Sunday morning, in a big black volunteer’s van, riding to his grandmother’s old church after sucking down his iced tea and happily taking a few selfies on request (he’s also pioneered the video selfie—20 or 30 seconds of talking into the camera about how happy he is to meet the person he squeezes in to the frame next to him, usually with some New Jersey reference jammed in), Booker said, “there’s no grace in that terminology.”
“If that’s what [McConnell’s] definition of mobs are, then our country from its founding has seen the same kind of righteous mobs,” he said. “This nation, I feel it in the core of my being: what we need right now is magnanimity. What we need right now is not leaders that are going to pit us against each other, but leaders that are going to call us to unify.”
When I said that sounds like he was making an argument for shaping the national conversation through a presidential campaign, he tried to say he could do it as a senator, but he didn’t resist for long.
“We need people that are going to be the stitching that holds this nation together. And that’s part of my life purpose,” he said.
Then into the church. He stayed for three hours.

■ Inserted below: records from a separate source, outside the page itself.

Computed values

Pb2ZrTiO6 (PZT 50/50) (No. 123), at 7.5 gigapascals
functional: PBE
(V − V0)/V0: -4.099 %

Co2CO (P-6m2)
functional: SevenNet-0 (machine-learned potential)
lowest zone-center optical phonon frequency (negative if imaginary): -324.4 cm^-1

ZrHfN2 (No. 187), ε_[1-100] = +1.6%, uniaxial
functional: PBE
remark: doubtful
average band velocity magnitude at EF: 4.676 10⁵ m/s

HgCd4S5 (No. 156), ε_[0001] = -0.8%, uniaxial
functional: PET-OMAD-S (machine-learned potential)
volume: 24.8 A^3/atom

Sn2S3Se (No. 26), ε_[010] = +1%, uniaxial
functional: HSE06@PBE
calculated band-gap energy: 1.33 eV

omega-Nb (P6/mmm)
functional: PBE
average DOS within approximately ±0.2 eV of the Fermi level: 0.927 states/eV per atom
average band velocity magnitude at EF: 4.641 10⁵ m/s

Cr3Te (No. 225)
functional: LDA
magnetic moment per atom: 0.20 μ_B/atom

MoTiSeTe3, 2D slab
functional: PBEsol
enthalpy of formation: -0.49 eV atom⁻¹

full-Heusler Pd2MnGe, (001)-plane biaxial strain: -1.5%
functional: WC
average DOS within approximately ±0.2 eV of the Fermi level: 0.510 states/eV per atom
average band velocity magnitude at EF: 5.422 10⁵ m/s
spin polarisation of the electronic states near the Fermi level: -11.00 %
largest on-site spin moment: 3.775 μ_B

Si2GeO6 (No. 5)
functional: GLLB-SC
calculated band-gap energy: 7.86 eV

NiCl2 (nickel(II) chloride) (No. 12)
functional: rev-vdW-DF2
remark: not the ground state; doubtful
CBM effective mass: 1.23 m_0

ScMn2Si2 (Pbcm)
functional: PBE
largest on-site spin moment: 2.270 μ_B

Ti2Cu2Rb2PN3 (No. 42)
functional: SevenNet-0+D3(BJ) (machine-learned potential)
enthalpy of formation: -0.49 eV atom⁻¹

Nb2Ta2AsP3 (No. 8), biaxially strained by +2.4% in the (010) plane, cell otherwise fixed
functional: PBEsol
average nearest-neighbor distance: 2.560 Å
minimum first-shell distance around Nb: 2.558 Å
largest Nb–ligand distance in the first coordination shell: 2.642 Å

FeGaO2Br2, sheet
functional: HSE06
calculated band-gap energy: 2.76 eV

SnPt2Se6 (P-3m1), +1% biaxial strain in the (0001) plane
functional: optB88-vdW
average DOS within approximately ±0.2 eV of the Fermi level: 0.117 states/eV per atom

MoTaSe4 (No. 10)
functional: LDA
volume: 20.0 A^3/atom

SnGeSi2N4 (No. 82)
functional: r2SCAN
average DOS within approximately ±0.2 eV of the Fermi level: 0.107 states/eV per atom

AlGaIn2O6 (No. 8)
functional: HSE06@PBE
calculated band-gap energy: 3.03 eV

SiSn (No. 225)
functional: PBE
remark: doubtful: it includes the strain energy of another functional's geometry
E − E(P-3m1): 99.89 meV atom⁻¹

ReMoTe4 (No. 160)
functional: rev-vdW-DF2
average DOS within approximately ±0.2 eV of the Fermi level: 0.721 states/eV per atom

ZrO2 (P42/nmc), +3% uniaxial strain along [110], other dimensions held
functional: PBE0
calculated min. direct gap: 6.299 eV
expt.: ZrO2 (tetragonal, P42/nmc): smallest direct gap 5.87 eV (film, nanostructure, 5 nm layers in Al2O3 nanolaminate, Al2O3 absorption subtracted, optical transmission and reflection)

Pt7TiSi5Ge3 (No. 6), ε_[100] = +2.25%, uniaxial
functional: LDA
average DOS within approximately ±0.4 eV of the Fermi level: 0.413 states/eV per atom
ΔE vs. the undeformed cell: 3.188 meV atom⁻¹
uniaxial stress (tension positive): 2.867 GPa

Sn3SiO8 (No. 148), (0001)-plane biaxial strain: +2.4%
functional: PBEsol
cell length a: 7.073 Å
c: 8.711 Å
density: 6.760 g/cm^3
average nearest-neighbor distance: 1.938 Å
minimum first-shell distance around Sn: 2.051 Å
largest Sn–ligand distance in the first coordination shell: 2.199 Å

SevenNet-l3i5 (machine-learned potential) gives Ba$_2$SbBr (R$\bar{3}$m) an elastic tensor component C$_{44}$ of 16.49 GPa, a polycrystalline Poisson's ratio ν (Hill average) of 0.350, a longitudinal wave velocity of the polycrystalline aggregate of 2.929 km s⁻¹, a polycrystalline shear wave velocity of 1.408 km s⁻¹ and a Debye temperature (elastic) of 136.4 K.
SevenNet-0 (machine-learned potential) predicts that Pd2SSe (P-4m2) has an elastic tensor component C$_{44}$ of 9.19 GPa, a polycrystalline Poisson's ratio ν (Hill average) of 0.435, a longitudinal wave velocity of the polycrystalline aggregate of 3.974 km s⁻¹, a polycrystalline shear wave velocity of 1.352 km s⁻¹ and a Debye temperature (elastic) of 165.7 K.
PET-OMat-S (machine-learned potential) predicts that CoPtIr$_2$Si$_5$ (P3m1) has an elastic tensor component C$_{44}$ of 27.49 GPa, a polycrystalline Poisson's ratio ν (Hill average) of 0.430, a longitudinal wave velocity of the polycrystalline aggregate of 4.541 km s⁻¹, a polycrystalline shear wave velocity of 1.595 km s⁻¹ and a Debye temperature (elastic) of 218.2 K.
GGA-PBEsol predicts that CsUF$_6$ (R$\bar{3}$) has an elastic tensor component C$_{44}$ of 3.07 GPa, a highest spin moment of any atom of 1.068 Bohr magnetons, a polycrystalline Poisson's ratio ν (Hill average) of 0.257, a longitudinal wave velocity of the polycrystalline aggregate of 1.910 km s⁻¹, a polycrystalline shear wave velocity of 1.093 km s⁻¹ and a Debye temperature (elastic) of 134.6 K.
GGA-PBEsol predicts that LiBiO$_2$ (P6$_3$/mmc) has an elastic tensor component C$_{44}$ of -2.44 GPa and a median energy of optical excitations of 5.060 eV.
PET-OMat-S (machine-learned potential) predicts that Ti3Co4Cu (R-3m) has an elastic tensor component C$_{44}$ of 36.97 GPa, a polycrystalline Poisson's ratio ν (Hill average) of 0.381, a longitudinal wave velocity of the polycrystalline aggregate of 5.574 km s⁻¹, a polycrystalline shear wave velocity of 2.448 km s⁻¹ and a Debye temperature (elastic) of 354.8 K.
PET-OMat-S (machine-learned potential) predicts that LiAg2NbSe4 (P-42m) has an elastic tensor component C$_{44}$ of 4.91 GPa and a polycrystalline Poisson's ratio ν (Hill average) of 0.257.
MACE-MPA-0 (machine-learned potential) gives Co$_3$Fe$_2$Pt (P3m1) an elastic tensor component C$_{44}$ of 49.02 GPa, a polycrystalline Poisson's ratio ν (Hill average) of 0.339, a longitudinal wave velocity of the polycrystalline aggregate of 5.079 km s⁻¹, a polycrystalline shear wave velocity of 2.505 km s⁻¹ and a Debye temperature (elastic) of 360.6 K.
optB88-vdW gives CdPbAs2 (I-42d) an elastic tensor component C$_{44}$ of 23.17 GPa, a polycrystalline Poisson's ratio ν (Hill average) of 0.321, a longitudinal wave velocity of the polycrystalline aggregate of 3.207 km s⁻¹, a polycrystalline shear wave velocity of 1.647 km s⁻¹ and a Debye temperature (elastic) of 173.9 K.
MACE-MPA-0 (machine-learned potential) gives SnGe3Si6 (R3m) an elastic tensor component C$_{44}$ of 32.96 GPa, a polycrystalline Poisson's ratio ν (Hill average) of 0.280, a Vickers hardness (empirical model) of 5.773 GPa, a longitudinal wave velocity of the polycrystalline aggregate of 5.808 km s⁻¹, a polycrystalline shear wave velocity of 3.212 km s⁻¹ and a Debye temperature (elastic) of 376.7 K.
BEEF-vdW predicts that ZrSnS$_2$Te$_2$ (P$\bar{3}$m1) has an elastic tensor component C$_{44}$ of 1.75 GPa and a polycrystalline Poisson's ratio ν (Hill average) of 0.286.
MACE-MPA-0 (machine-learned potential) predicts that Ca$_3$LaPd$_4$ (P4/mmm) has an elastic tensor component C$_{44}$ of 20.35 GPa, a polycrystalline Poisson's ratio ν (Hill average) of 0.330, a longitudinal wave velocity of the polycrystalline aggregate of 3.672 km s⁻¹, a polycrystalline shear wave velocity of 1.849 km s⁻¹ and a Debye temperature (elastic) of 217.6 K.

| crystal | symmetry | theory | result |
|---|---|---|---|
| Li3Sr2NbP4 | #164 | HSE06 hybrid DFT | net spin moment 0.00 μB per atom |
| Pd8Zn9 | #71 | r2SCAN meta-GGA | crystallographic density D_x 10.11 g/cm^3; formation energy with respect to competing phases 5 meV atom⁻¹; cohesive energy (E_coh) 3.27 eV per atom; density of states at the Fermi energy 0.22 per eV per atom |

crystal, case, theory, remark, result
"thermal ALD of NiSi on Ni/Si-terminated NiSi(111) from Ni(Me-amd)2, then Si2Cl6, then H2", "doses: 10 Pa for 2 s then 100 Pa for 10 s then 100 Pa for 10 s, with 5 s purges, Me-amd: N,N'-dimethylacetamidinate", a mean-field microkinetic model on optB88-vdW//rev-vdW-DF2 (worse than guessing on published processes), "this model missed its lab check; growth from the precursor alone may be false; the precursor already loosens a ligand as it lands; the model has no sink for the precursor's carbon, so any that stays limits growth; no growth of NiSi, with solid C favoured; that may be false, as this functional puts deposition too far uphill", net number of Ni atoms deposited per unit area per cycle at 100 °C 0.00 atoms/nm²; net number of Si atoms deposited per unit area per cycle at 100 °C 0.00 atoms/nm²
Ni(CH2CHCH2)2/SiH4 thermal ALD of NiSi2 (Ni(CH2CHCH2)2 dosed first) on Si-terminated NiSi2(111), "doses: 10 Pa for 2 s then 100 Pa for 10 s, with 5 s purges", a mean-field microkinetic model on r2SCAN+rVV10//rev-vdW-DF2 (worse than guessing on published processes), "this model missed its lab check; growth from the precursor alone may be false; the model has no sink for the precursor's carbon, so any that stays limits growth; saturation is unsure, as dense layers rebuild the surface; unlimited, CVD-like growth from an endless supply of gas, off the film's composition, with solid C favoured", net number of Ni atoms deposited per unit area per cycle at 300 °C 9.5 atoms/nm²; net number of Si atoms deposited per unit area per cycle at 300 °C 3.7 atoms/nm²; net number of Ni atoms deposited per unit area per cycle at 400 °C 250 atoms/nm²; net number of Si atoms deposited per unit area per cycle at 400 °C 27 atoms/nm²
"thermal ALD of Ni2Si on Ni-terminated δ-Ni2Si(100) (axes b < a < c) from NiCp(NO), then SiH4", "doses: 10 Pa for 2 s then 100 Pa for 10 s, with 5 s purges", a mean-field microkinetic model on rev-vdW-DF2 (worse than guessing on published processes), "this model missed its lab check; the precursor already loosens a ligand as it lands; the model has no sink for the precursor's carbon, so any that stays limits growth; saturation is unsure, as dense layers rebuild the surface; no growth of Ni2Si, with solid SiC favoured; that may be false, as this functional puts deposition too far uphill; a gap in growth may be false, as a full layer can jam in the model", net number of Ni atoms deposited per unit area per cycle at 300 °C 0.00 atoms/nm²; net number of Si atoms deposited per unit area per cycle at 300 °C 0.00 atoms/nm²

Booker’s team had built a schedule of campaign stops with local candidates to lead up and build up to his appearance at the dinner, so he’d come in familiar to them. As famous as Iowans are for being nice, they’re also famous for being dismissively demanding of every politician who comes through. The easiest quote for a campaign reporter to get from a local activist is about how each candidate will have to put in the time, doesn’t matter who they are. These are Democrats no one outside the state has ever heard of, but who can tick off how many times Barack Obama sat in their living room, or who was where when on Gary Hart, or how early they signed up with Jimmy Carter back when he surprised everyone in 1976 and first turned the Iowa caucuses into a big deal.